Was held at the eighth part of a fee, (being a small manor,) of the Crungethorps, who held it of Hockering, and was a part of the manor of Crownthorp, granted by the Crungethorps in Henry the Third's time, to John de Gelham. In 1345, Christian, widow of John, then married to Stephen Tostes, had it; in 1356, William de Newton, and Elizabeth his wife, one of the six daughters and coheirs of Thomas de Gelham of Dersingham, had a sixth part conveyed to them by William Fyn of Aylesham, and Margaret his wife, sister of Elizabeth; and Philip de Carleton, and his wife, conveyed their sixth part to the said William; and Katherine widow of Thomas de Gelham, released her sixth part, &c.

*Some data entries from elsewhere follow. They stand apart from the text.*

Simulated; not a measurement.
{"formula": "CuMnPa2O8", "space_group": "P1", "property": "effective masses", "method": {"name": "r²SCAN without spin–orbit coupling or phonons, as the bare bands' conductivity masses, averaged over each edge's carriers at 300 K", "program": "The DFT code and BoltzTraP2 26.3.1"}, "notes": ["A carrier's mass is the harmonic mean over directions.", "The distance to the next band is the least at one k-point, among the states within 0.1 eV of the edge.", "The moments are held in their order, which a real crystal may have lost at 300 K. Another order, even of nearly the same energy, can halve or double a heavy mass.", "In reality an actinide's 5f bands are much changed by spin–orbit coupling and by correlation, which are left out, so the figures for any edge that is made of them are only a rough guide.", "The remaining notes are on the crystal's structure and ground state.", "Few compounds of Pa have been made, so a missing competing phase is likelier than usual.", "r²SCAN binds monovalent Cu in oxides too weakly against divalent Cu and the metal, by about 0.1 eV for each Cu atom in our test against measurement. So it makes Cu₂O unstable against CuO and Cu, though the real one is stable.", "r²SCAN can choose the wrong magnetic order, or give one to a crystal that really has none."], "caution": "Some of these results are doubtful; see the notes after them.", "values": {"electron_mass_mₑ": 8.4, "electron_masses_by_direction_mₑ": {"at 6° from [1−10]": 4.3, "at 12° from c": 10, "at 16° from [111]": 36}, "electron_density_of_states_mass_mₑ": 10, "effective_density_of_conduction_states_at_300_K_per_cm3": 8.2e+20, "distance_to_the_next_conduction_band_of_its_spin_eV": 0.13, "hole_mass_mₑ": 4.5, "hole_masses_by_direction_mₑ": {"at 26° from the normal to the bc plane": 2.7, "at 23° from the normal to the ac plane": 4.0, "at 7° from [11−1]": 19}, "hole_density_of_states_mass_mₑ": 4.3, "effective_density_of_valence_states_at_300_K_per_cm3": 2.2e+20, "distance_to_the_next_valence_band_of_its_spin_eV": 0.27}, "structure": {"cell": {"a": 5.006, "b": 5.228, "c": 6.219, "alpha": 109.88, "beta": 107.15, "gamma": 99.42}, "sites": [["Cu", "1a", 0, 0, 0], ["Mn", "1a", 0.3196, 0.7819, 0.6603], ["Pa", "1a", 0.5353, 0.5111, 0.0825], ["Pa", "1a", 0.7725, 0.2336, 0.5434], ["O", "1a", 0.1315, 0.079, 0.749], ["O", "1a", 0.1706, 0.6545, 0.8779], ["O", "1a", 0.4128, 0.2429, 0.243], ["O", "1a", 0.4491, 0.8155, 0.4105], ["O", "1a", 0.5571, 0.5482, 0.7235], ["O", "1a", 0.664, 0.122, 0.8681], ["O", "1a", 0.8468, 0.9221, 0.2282], ["O", "1a", 0.9675, 0.5193, 0.4097]], "relaxed_in": "r²SCAN", "starting_structure": "a calculated one from the Alexandria database"}, "ground_state": {"method": "r²SCAN", "program": "dft", "energy_above_hull_meV_per_atom": 74, "magnetic_order": "antiferromagnetic"}, "notes_on_the_results": {"notes": ["The gap of these bands, 1.23 eV, is well under HSE06's, 2.78, but HSE06 can overstate the gaps of such compounds, so either may be the nearer.", "The magnetic cell is twice as large as the crystal's primitive cell. That folds the bands, so the next band can be the same one, brought from another wavevector.", "The remaining notes are on the crystal's structure and ground state.", "The crystal's relaxation began in space group I-4 with 12 atoms in the primitive cell, and didn't keep that symmetry.", "Without a U, the gap in r²SCAN of a compound with moments on an open d shell can be several times too narrow."], "on_the_method": {"known_error": "We have no test on magnets or on bands as narrow as its electrons' and holes', whose masses depend strongly on the functional, and whose real carriers often hop as small polarons."}}, "run_times": {"this_property": ["r²SCAN single point with band energies, 5 runs (24 atoms, 144 k-points, spin-polarised): from 90 s (bands at 1 k-point) to 5.8 min (bands at 320 k-points) on 16 vCPUs (Intel Xeon), summing to 18 min.", "BoltzTraP2, band interpolation and Boltzmann transport (24 atoms, 12 bands, 380 irreducible k-points): 7 s on 4 vCPUs (Intel Xeon).", "Together these used 4.9 vCPU-hours."]}}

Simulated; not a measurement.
{"formula": "Zn2TeSe", "space_group": "R3m", "property": "point defect", "of": {"defect": "interstitial Te"}, "method": {"name": "r²SCAN+rVV10 supercell at one k-point, searched from several starting structures in PBEsol, corrected for its size, and set against HSE06's band edges", "program": "VASP 6.6.1, with our DFT code for the band edges and the permittivity, and pydefect 0.10.1 for the correction", "known_error": "This sort of defect wasn't checked systematically, but donors' levels deeper than 0.1 eV were 0.4 eV from measured ones on average, and anion vacancies' 0.6 eV; formation energies were 0.5 eV off for Schottky and Frenkel pairs, nearly all in halides, and a like calculation of neutral oxygen vacancies was 0.8 eV off."}, "notes": ["Charges from +2 to −2 were calculated, in a supercell of 48 atoms whose images lie 11.0 Å apart. There, at one mean-value k-point, away from Γ, VASP relaxed 22 defect structures with PBEsol, and then, with r²SCAN+rVV10, the best at each charge that the defect held. A relaxation stops, often at its first step in the second functional, once it is predicted to gain under 4 meV more in the first or 8 meV in the second, and that gain is counted. One that runs out of steps may have up to 50 meV left. The size correction (after Kumagai and Oba) uses a static permittivity of 10.0 to 10.2 by axis.", "The remaining notes are on the crystal's structure and ground state.", "Without spin–orbit coupling, a narrow gap in r²SCAN+rVV10 of a compound of Sb, Te, Hg or Tl can be too wide as well as too narrow.", "With spin–orbit coupling a gap in r²SCAN+rVV10 is usually too narrow, so it needn't be nearer the real one than the gap without."], "caution": "Some of these results are doubtful; see the notes after them.", "values": {"host_band_gap_eV": 1.55, "stable_charges": [1, 0], "transition_levels": [{"charges": "+1/0", "above_valence_band_eV": 0.08, "below_conduction_band_eV": 1.47}], "formation_energy_with_fermi_level_at_valence_band_top_eV": {"+2": 2.76, "+1": 2.44, "0": 2.52, "-1": 4.68, "-2": 6.5}, "formation_energy_with_fermi_level_in_mid_gap_eV": 2.52, "growth_for_these_energies": {"favours_the_defect": "most", "chemical_potentials_from_elements_at_0_K_eV": {"Te": 0.0}, "in_equilibrium_with": ["the phases into which the crystal would decompose, in its place", "elemental Te"]}, "opposite_growth": {"chemical_potentials_from_elements_at_0_K_eV": {"Te": -1.07}, "in_equilibrium_with": ["the phases into which the crystal would decompose, in its place", "elemental Zn", "solid ZnTe from the Materials Project"], "adds_to_formation_energy_eV": 1.07}, "unpaired_electrons": {"+1": 1, "0": 0}}, "structure": {"cell": {"a": 4.151, "c": 20.311}, "sites": [["Zn", "3a", 0, 0, 0], ["Zn", "3a", 0, 0, 0.4894], ["Te", "3a", 0, 0, 0.6189], ["Se", "3a", 0, 0, 0.1201]], "relaxed_in": "r²SCAN+rVV10", "starting_structure": "a calculated one from the Materials Project"}, "ground_state": {"method": "r²SCAN+rVV10", "program": "our DFT code", "energy_above_hull_meV_per_atom": 31, "magnetic_order": "none"}, "notes_on_the_results": {"notes": ["Aligned by the mean electrostatic potential, HSE06's valence-band top lies 0.26 eV below r²SCAN+rVV10's, and its conduction-band bottom 0.26 eV above r²SCAN+rVV10's, whose gap is 1.02 eV with the supercell's settings. These values leave out spin–orbit coupling, which narrows the ground state's gap by 0.26 eV. Unless it is said below, a deep level stays put while those edges move, so its depth changes by that edge's shift.", "At a charge of 0, it has 1 Se at 2.50 Å and 3 Zn at 2.57 to 2.68 Å, and one Se atom has moved 1.6 Å away from it. At a charge of +1, with one unpaired electron and 67% of the atoms' spin on one Se and two Te, it has 1 Se at 2.51 Å and 3 Zn at 2.59 to 2.78 Å, and one Se atom has moved 1.7 Å away from it.", "These energies put the crystal 31 meV per atom above its competing phases of other formulas, so it is taken as level with them, which narrows the chemical potentials' range or fixes them.", "At a charge of +2, where it isn't stable, the last carriers may be the band's own, which only so small a cell holds near the defect. The level (+1/0) lies inside r²SCAN's own valence band, and would leave the gap if it moved with that edge to HSE06's. The level (+1/0) lies so near the valence-band top that the charge +1 may not be stable. Each charge's spin was chosen at a k-point that splits degenerate levels, and in PBEsol unless another came close there, so a higher one may be the true one. Only its likeliest places were calculated, so a lower one may have been missed. Only the nearest neighbours are listed, so longer bonds may be left out.", "The remaining notes are on the crystal's structure and ground state.", "Another structure of this formula, one from Alexandria in space group I-42d, lies 17 meV per atom below the crystal."]}, "run_times": {"this_property": ["Our DFT code, r²SCAN single point, 2 runs (4 atoms): 4 s (108 k-points) and 7 s (392 k-points) on 4 vCPUs.", "Our DFT code, r²SCAN single point with band energies, 3 runs (4 atoms): from 5 s (108 k-points, bands at 68 k-points) to 9 s (108 k-points, bands at 3 k-points) on 4 vCPUs, summing to 19 s.", "Our DFT code, HSE06 single point (4 atoms, 196 k-points): 26 s on 16 vCPUs (Intel Xeon).", "Our DFT code, r²SCAN DFPT Γ-point phonons, permittivity and Born charges with their ground state (4 atoms, 256 k-points, 864-point k-mesh for the density and further k-points of its own for the field's response): 2.5 min on 4 vCPUs (Intel Xeon Platinum 8488C).", "pydefect, finite-size charge corrections, 18 runs: 2 to 3 s each on 4 vCPUs (AMD EPYC), summing to 44 s.", "Its runs, timed or not, include those on the perfect crystal, and any on an element, but not those behind its hull of competing phases."]}}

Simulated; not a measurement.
{"formula": "TiZnAl", "space_group": "Imma", "property": "orbital make-up of the electronic states", "method": {"name": "r²SCAN, with Löwdin's projections of the states", "program": "our DFT code", "known_error": "In our tests on 61 crystals, our DFT code and VASP agreed within 0.05 eV on a centre and 1 point on a share nine times in ten, but another choice of orbitals often changes a share by 10 to 60% of itself, and typically moves a centre by 0.1 eV, or by 0.3 for an early metal's d and 0.7 for a metal's p."}, "notes": ["Our DFT code projects the states on free atoms' orbitals, made orthogonal by Löwdin's method, and our own script averages over energy, so counts and shares are approximate.", "A shell's centre is the mean energy of the middle 80% of its filled states, over all its element's atoms, and its marks are the means around their 10% and 90% points. Its count includes its share of the bonds, so a formally empty shell has one too.", "In our tests against measurement (in arXiv:1505.05245 and arXiv:2007.11150), r²SCAN put the d states of Zn and Cd 1.6 to 3.2 eV too high.", "Energies are from the Fermi level, and states are counted down to −17 eV. A shell may have gaps between its marks, so its centre is a mean and needn't be a level. Weight in a distant band can pull a mark far out, and the centre too.", "Densities of states are of both spins, and are converged to about 5%, except beside narrow peaks and in dips. Those at the Fermi level are averaged over about 0.1 eV, so beside a steep edge they take in its tail.", "The rest of the states lies in shells that aren't named, such as most elements' outer s, or in no orbital, as between the atoms. Most metals' empty p shells aren't projected on, so their neighbours' counts and shares take in part of that weight.", "The remaining notes are on the crystal's structure and ground state.", "r²SCAN can give a metal moments that are too large, or that the real one lacks, and can choose the wrong order."], "caution": "The crystal's structure or ground state is in some doubt; see the notes after the results.", "values": {"filled_shells": {"Ti 3d": {"electrons_per_atom": 3.0, "centre_eV": -1.27, "lower_mark_eV": -3.9, "upper_mark_eV": -0.3}, "Zn 3d": {"electrons_per_atom": 9.9, "centre_eV": -7.78, "lower_mark_eV": -8.3, "upper_mark_eV": -7.3}, "Al 3p": {"electrons_per_atom": 3.0, "centre_eV": -3.56, "lower_mark_eV": -7.8, "upper_mark_eV": -1.0}}, "states_at_the_fermi_level_per_eV_per_atom": 0.45, "mean_states_per_eV_per_atom_in_ranges_from_the_fermi_level": {"−1.5 to 0 eV": 0.67, "−0.3 to 0 eV": 0.53, "0 to 0.3 eV": 0.43, "0 to 1.5 eV": 0.53}, "shares_at_the_fermi_level_percent": {"Ti 3d": 72, "Al 3p": 11, "Zn 3d": 1, "the rest": 16}, "states_at_the_fermi_level_per_eV_per_atom_of_its_element": {"Ti 3d": 0.97, "Zn 3d": 0.014, "Al 3p": 0.15}}, "structure": {"cell": {"a": 4.969, "b": 5.154, "c": 7.13}, "sites": [["Ti", "4e", 0, 0.25, 0.6301], ["Zn", "4c", 0.25, 0.25, 0.25], ["Al", "4a", 0, 0, 0]], "relaxed_in": "r²SCAN", "starting_structure": "a guess, made by putting other elements into another crystal's structure, and relaxing or resizing it with learned potentials"}, "ground_state": {"method": "r²SCAN", "program": "our DFT code", "energy_above_hull_meV_per_atom": 18, "magnetic_order": "antiferromagnetic", "kind_of_order_is_decided_in_this_method": false}, "notes_on_the_results": {"notes": ["Within 1.5 eV of the Fermi level the density of states, per eV and atom and averaged over about 0.1 eV, is highest (0.87) at −0.80 eV. It stays above half of that from −2.33 to +0.03 eV, which reaches beyond those 1.5 eV. Within 1.5 eV of the Fermi level it is lowest (0.34) at +0.70 eV.", "The remaining notes are on the crystal's structure and ground state.", "The magnetic order is undecided, since the lowest states are too close to rank with confidence.", "In its magnetic order, a distortion strains the crystal by up to 0.5% and shifts atoms by up to 0.02 Å, which is averaged out in the structure that is given."]}, "run_times": {"this_property": ["Our DFT code, r²SCAN single point with density of states (12 atoms, 405 k-points, 2,048-point k-mesh for the density of states, spin-polarised): 51 s on 16 vCPUs (AMD EPYC)."]}}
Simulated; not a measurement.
{"formula": "CaCu2V2O8", "space_group": "P2_1/c", "property": "relaxed structure and formation energy", "method": {"name": "r²SCAN+U (U = 3 eV on Cu and 1 eV on V)", "program": "dft", "known_error": "On oxides, oxysalts and halides of mono- and divalent Cu in our tests, each left out of the fit of its elements' energies, it missed measured formation enthalpies by 0.02 eV per atom on average. Its competing phases and elements may have used any of our builds. Put on one zero, their energies agreed within 0.13 meV per atom in nine of ten, but about one magnetic run in fifty ended in another state."}, "notes": ["The hull is built from a list of measured and predicted phases of these elements, in the same method. Most of those were relaxed by a learned potential and then loosely by DFT, which in a few left the potential's cell as it was.", "The energies of the metals with a U, and of O₂, F₂ and Cl₂, each have a shift that is fitted to measured formation enthalpies.", "A label such as Cu1 counts that element's sites, in the structure's order.", "The formation energy is relative to fcc Ca, Cu's fitted energy, V's fitted energy and O₂'s fitted energy.", "In our tests on ten oxides and oxychlorides of divalent Cu, the gap in r²SCAN with a U missed measured ones by 0.4 eV on average, and was from 1.0 too narrow to 0.4 too wide.", "r²SCAN+U can choose the wrong magnetic order, or give one to a crystal that really has none."], "caution": "Some of these results are doubtful; see the notes after them.", "values": {"formation_energy_eV_per_atom": -2.104, "energy_above_hull_meV_per_atom": 17, "band_gap_eV": 1.96, "gap_is_direct": false, "least_direct_gap_eV": 2.0, "density_g_per_cm3": 3.89, "volume_Å3_per_atom": 13.03, "magnetic_order": "antiferromagnetic", "kind_of_order_is_decided_in_this_method": false, "net_moment_μB_per_formula_unit": 0.0, "dimensions_of_bonding": 3, "is_polar": false, "nearest_neighbours_Å": {"V–O": 1.68, "Cu–O": 1.91, "Ca–O": 2.29}, "neighbours": {"Ca": "7 O at 2.29 to 2.70 Å", "Cu1": "5 O (4 at 1.91 to 1.98 and 1 at 2.54 Å)", "Cu2": "4 O at 1.91 to 1.96 Å [CuO₄, with angles of 87 to 165°]", "V1 and V2": "4 O at 1.68 to 1.76 Å [VO₄ tetrahedron, angles 102 to 114°]", "O1, O2, O3 and O7": "1 V at 1.70 to 1.74 Å, 1 Cu at 1.91 to 1.96 Å (V–O–Cu 109 to 134°) and 1 Ca at 2.29 to 2.43 Å", "O4": "1 V at 1.68 Å, 2 Ca at 2.30 and 2.42 Å and 1 Cu at 2.54 Å", "O5": "1 V at 1.69 Å and 1 Cu at 1.94 Å (V–O–Cu 151°)", "O6": "1 V at 1.76 Å and 2 Cu at 1.93 and 1.98 Å", "O8": "1 V at 1.71 Å, 1 Cu at 1.93 Å (V–O–Cu 135°) and 1 Ca at 2.70 Å"}, "shortest_distances_of_other_pairs_Å": {"Cu–V": 2.99, "Ca–V": 3.25, "Ca–Cu": 3.27, "Cu–Cu": 3.39, "Ca–Ca": 3.69, "V–V": 3.97}, "lowest_mixture_of_other_formulas": [{"formula": "Cu3V2O8", "space_group": "P2_1/c", "share_of_atoms": 0.5, "formation_energy_eV_per_atom": -1.643, "structure_is_from": "the Materials Project"}, {"formula": "Ca2V2O7", "space_group": "P-1", "share_of_atoms": 0.423, "formation_energy_eV_per_atom": -2.925, "structure_is_from": "the Materials Project"}, {"formula": "CuO", "space_group": "C2/c", "share_of_atoms": 0.077, "formation_energy_eV_per_atom": -0.813, "structure_is_from": "the Materials Project"}], "energy_above_that_mixture_meV_per_atom": 17}, "structure": {"cell": {"a": 6.526, "b": 8.666, "c": 12.054, "beta": 96.53}, "sites": [["Ca", "4e", 0.159, 0.1724, 0.4813], ["Cu", "4e", 0.246, 0.6813, 0.8499], ["Cu", "4e", 0.4026, 0.0541, 0.8624], ["V", "4e", 0.0814, 0.0361, 0.1686], ["V", "4e", 0.3899, 0.5951, 0.1384], ["O", "4e", 0.0125, 0.2232, 0.1315], ["O", "4e", 0.113, 0.0911, 0.8818], ["O", "4e", 0.1237, 0.0212, 0.3109], ["O", "4e", 0.1799, 0.5931, 0.0439], ["O", "4e", 0.3048, 0.506, 0.6161], ["O", "4e", 0.3362, 0.6305, 0.2761], ["O", "4e", 0.452, 0.2351, 0.403], ["O", "4e", 0.5171, 0.5884, 0.8715]], "relaxed_in": "r²SCAN+U (U = 3 eV on Cu and 1 eV on V)", "before_relaxation": {"source": "a calculated one from the Materials Project", "space_group": "P2_1/c", "cell": {"a": 6.613, "b": 8.788, "c": 12.361, "beta": 93.2}, "sites": [["Ca", "4e", 0.1348, 0.1672, 0.4633], ["Cu", "4e", 0.238, 0.6832, 0.852], ["Cu", "4e", 0.3938, 0.0522, 0.8665], ["V", "4e", 0.0925, 0.0371, 0.159], ["V", "4e", 0.3943, 0.591, 0.141], ["O", "4e", 0.0192, 0.2251, 0.1227], ["O", "4e", 0.1031, 0.0892, 0.887], ["O", "4e", 0.122, 0.0185, 0.2992], ["O", "4e", 0.1945, 0.5846, 0.0427], ["O", "4e", 0.3224, 0.5028, 0.6038], ["O", "4e", 0.3302, 0.6267, 0.2789], ["O", "4e", 0.44, 0.2332, 0.3954], ["O", "4e", 0.4969, 0.587, 0.8668]]}}, "notes_on_the_results": {"notes": ["DFT reaches this structure both by itself and after a learned potential has taken the relaxation's first steps. No distortion of lower symmetry was looked for, except any that an order of spins or orbitals brings, so the crystal may be unstable against one.", "Through its 7 O, Ca shares edges with 1 Ca, 3 Cu and 1 V, and corners with 1 Cu and 5 V. Through its 5 O, Cu1 shares edges with 2 Ca, and corners with 1 Ca, 1 Cu (Cu–O–Cu 120°) and 5 V. Through its 4 O, Cu2 shares an edge with 1 Ca, and corners with 1 Cu (Cu–O–Cu 120°) and 4 V. Through its 4 O, V1 shares corners with 3 Ca and 4 Cu. Through its 4 O, V2 shares an edge with 1 Ca, and corners with 2 Ca and 5 Cu.", "No other structure of this formula was found to lie lower.", "The magnetic order is undecided, since the lowest states are too close to rank with confidence.", "The gap depends on the order: in r²SCAN+U and on the same k-points, another state, with a net moment of 0.5 μB per formula unit, has a gap that is 0.06 eV narrower.", "Occupations of the d shells' natural orbitals, out of 1 for each spin, with U = 3 eV on Cu and 1 eV on V: Cu1, majority 0.99 × 4, 0.98 and minority 0.99 × 3, 0.98, 0.32; Cu2, majority 0.99 × 3, 0.98 × 2 and minority 0.99 × 3, 0.98, 0.34; V1, majority 0.35 × 2, 0.34, 0.30, 0.29 and minority 0.36, 0.35, 0.32, 0.30, 0.29; V2, majority 0.36, 0.35, 0.33, 0.30, 0.29 and minority 0.36, 0.35, 0.34, 0.30, 0.27.", "The electrons with a U may settle in several states, and this is the lowest that a search found in this cell.", "The band gap is indirect, from Γ to the zone-boundary point k = (0.5, 0, 0). The least direct gap lies at the zone-boundary point k = (0.5, 0, 0). Here k is in the reciprocal axes of the conventional cell."]}, "run_times": {"relaxation_and_ground_state": ["The learned potential PET-OMat, first guess at the structure, which DFT may not use (52 atoms): 14 s on 4 vCPUs (AMD EPYC).", "r²SCAN+U single point, 6 runs (52 atoms, spin-polarised): from 58 s (16 k-points) to 2.7 min (12 k-points, light settings) on 4 vCPUs, summing to 12 min.", "r²SCAN+U single point, 2 runs (52 atoms, spin-polarised): 36 s (18 k-points) and 2.0 min (75 k-points) on 16 vCPUs (AMD EPYC).", "r²SCAN+U search for the lowest filling of the orbitals, 3 runs (52 atoms, 4 k-points, spin-polarised, light settings): 62 s to 7.6 min each on 4 vCPUs, summing to 16 min.", "r²SCAN+U relaxation (52 atoms, 16 k-points, spin-polarised, 7 steps): 53 s on 16 vCPUs (AMD EPYC).", "r²SCAN+U relaxation (52 atoms, 12 k-points, spin-polarised, 6 steps): 6 s on one H100 GPU.", "r²SCAN+U single point, 54 runs: from 13 s (52 atoms, 16 k-points, light settings) to 3.6 min (52 atoms, 75 k-points, spin-polarised) on 16 vCPUs, summing to 41 min.", "r²SCAN+U single point with band energies, 2 runs (52 atoms, 75 k-points, spin-polarised): 1.9 min (bands at 21 k-points) and 3.2 min (bands at 68 k-points) on 16 vCPUs (AMD EPYC).", "r²SCAN+U single point with band energies (52 atoms, 75 k-points, bands at 10 k-points, spin-polarised): 7 s on one H100 GPU.", "Together these used 15 vCPU-hours and 13 s of an H100."]}}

In 1404, James (atte Haghe) of Wiclewood, and William of Carleton Forehoe, were lords and patrons; and in 1432, Alexander Mason, who, with his feoffees, sold the advowson, Gelham-Hall manor, and Curson's manor, to John Windham, Esq. who united them to Crownthorp manor, from which they had been at first severed.
I find no record or evidences of Curson's manor, it being an exceeding small one; no doubt but it received its name from its owners, but how or when it fell into Gelham's I cannot say.